TRY IT: Write out the data below in full, please. Keep every character as given.

DATA SEGMENT:

Q: What does r²SCAN give for a (001)-oriented surface of Cu4Gd4Cs2S9 (C2/m)?
A: The surface energy σ is 0.4 J m-2.

Task: estimate the HSE result for ZnLaPO (R-3m).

SOLVED PROBLEM:
Q: What does r²SCAN give for a (001)-oriented surface of Cu4Gd4Cs2S9 (C2/m)?
A: The surface energy σ is 0.4 J m-2.

Task: estimate the HSE result for ZnLaPO (R-3m).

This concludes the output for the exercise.